Sunshine Needed on Land Swap

Sunshine Needed on Land Swap

The news about the deal between the Alameda Unified School District (AUSD), the city of Alameda and the Alameda Housing Authority is getting some much needed attention. This deal, which has been reported to have been the subject of many closed sessions of the city council and school board, seems to be in need of some “sunshine” to get the facts out, to provide public input to the city council and school board as they give direction to staff and to preserve accessible public record of discussion, directions and decisions made by these governing bodies.

Funding the repairs and upgrades to the two public swim centers has been long awaited and it is good that the city and AUSD are working together to figure out a way to pay for facilities used by both AUSD students and a cross section of city residents. The transfer of approximately $4.6 million former redevelopment agency funding money intended for developing from the AUSD to the City of Alameda Housing Authority, despite some past hopes to provide some affordable housing for teachers, is understandable since the housing authority is in the business of providing housing and AUSD is not.

It is the land swap that really raises questions and fuels skepticism. The transfer of 6.37 acres of waterfront land from AUSD back to the city in exchange for $750,000 when compared to the reported $1.8 million bid by Tim Lewis Communities for the 3.988 acres of surplus federal property on the shoreline near Crab Cove looks out of balance.

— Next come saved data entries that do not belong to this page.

Crystal  Symmetry  System  Theory  Remark  Result
Fe3CoB4  Pm  -1.5% uniaxial strain along [010]  PET-OMat-S (machine-learned potential)  -  E_strained − E_unstrained 1.462 meV/atom; σ (uniaxial, tension positive) -4.084 GPa
HfZrO4  Pmmn  +2% uniaxial strain along [010]  PET-OMAD-S (machine-learned potential)  -  E_strained − E_unstrained 3.221 meV/atom; σ (uniaxial, tension positive) 4.755 GPa
bcc Fe  Im-3m  +1.5% uniaxial strain along [110]  PET-OMat-S (machine-learned potential)  -  E_strained − E_unstrained 1.684 meV/atom; σ (uniaxial, tension positive) 3.126 GPa
Ga2NP  No. 160  -2.4% uniaxial strain along [0001], other dimensions held  MACE-MPA-0 (machine-learned potential)  -  E_strained − E_unstrained 4.174 meV/atom; σ (uniaxial, tension positive) -3.497 GPa
ZnGeN2  No. 166  +1% biaxial strain in the (10-10) plane  PBEsol  -  E_strained − E_unstrained 2.528 meV/atom; average in-plane stress (tensile positive) 4.228 GPa
Y2Sc3N5  No. 166  -4.5% biaxial strain in the (0001) plane, other dimensions held  PBE  -  E_strained − E_unstrained 80.55 meV/atom; average in-plane stress (tensile positive) -24.36 GPa
Ge2SSe  -  sheet, +2% biaxial strain in its plane  SevenNet-l3i5 (machine-learned potential)  -  E_strained − E_unstrained 3.757 meV/atom; mean in-plane stress (σ_xx + σ_yy)/2 (negative in compression) 0.692 N/m
Mg3ZnO4  No. 160  +2% biaxial strain in the (0001) plane, other dimensions held  MACE-MPA-0 (machine-learned potential)  -  E_strained − E_unstrained 8.881 meV/atom; average in-plane stress (tensile positive) 6.915 GPa
TlIn3SbBi3  No. 38  +3% biaxial strain in the (001) plane  r2SCAN  doubtful  E_strained − E_unstrained 7.021 meV/atom
Ta3Nb3Ru2C4  No. 164  -2% uniaxial strain along [1-100]  MACE-MPA-0 (machine-learned potential)  -  E_strained − E_unstrained 5.155 meV/atom; σ (uniaxial, tension positive) -6.230 GPa
GeSi2  No. 119  +0.5% biaxial strain in the (001) plane  LDA  -  E_strained − E_unstrained 0.484 meV/atom; average in-plane stress (tensile positive) 0.788 GPa
NaFeMnO4  No. 74  -1.5% uniaxial strain along [001]  PET-OMat-S (machine-learned potential)  -  E_strained − E_unstrained 0.683 meV/atom; σ (uniaxial, tension positive) -1.146 GPa
Al6As2PSb3  No. 8  +0.75% shear strain between [100] and [010]  PET-OMat-S (machine-learned potential)  -  E_strained − E_unstrained 0.142 meV/atom; τ_shear 0.246 GPa
BaZrAl4Ge4  No. 10  -0.5% biaxial strain in the (001) plane  PBE  doubtful  E_strained − E_unstrained 0.279 meV/atom
SrFeO2  P4/mmm  +2.4% biaxial strain in the (001) plane, other dimensions held  PET-OMat-S (machine-learned potential)  -  E_strained − E_unstrained 15.50 meV/atom; average in-plane stress (tensile positive) 7.051 GPa
W2S3Se  Cm  -1% biaxial strain in the (100) plane  LDA  doubtful: it includes the strain energy of another functional's geometry  E_strained − E_unstrained -1.472 meV/atom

Then there is the transfer of 12 acres at Alameda Point from the city to AUSD and the housing authority’s interest in the former Island High School site. With no published appraisals of any of the parcels in these swaps and it is any wonder that there is a clamor for answers, answers that are necessary in understanding the flow of money that will pay for pools, housing and whatever else is associated with the land being swapped. Despite this, the city council and school board have a golden opportunity to provide the details of the deal to the public.

What is missing from the picture has likely been discussed at length in closed sessions. While discussions of land deals may be held in closed session, the law does not appear to require it. In this case the owners of the property in question are all public entities, it would be in the best interest of the public for the city council, school board, and housing authority board to conduct all sessions, especially those where they are briefed or are providing direction to staff in open meetings.

The public will be given the opportunity to question and comment and there will be a public record to the proceedings preserved and accessible to the public.

The benefit of opening all city council, housing authority board and school board discussions related to this land swap to the public far outweigh any risk to the deals between the city, the housing authority and AUSD.

Frank Matarrese is a former City Councilman.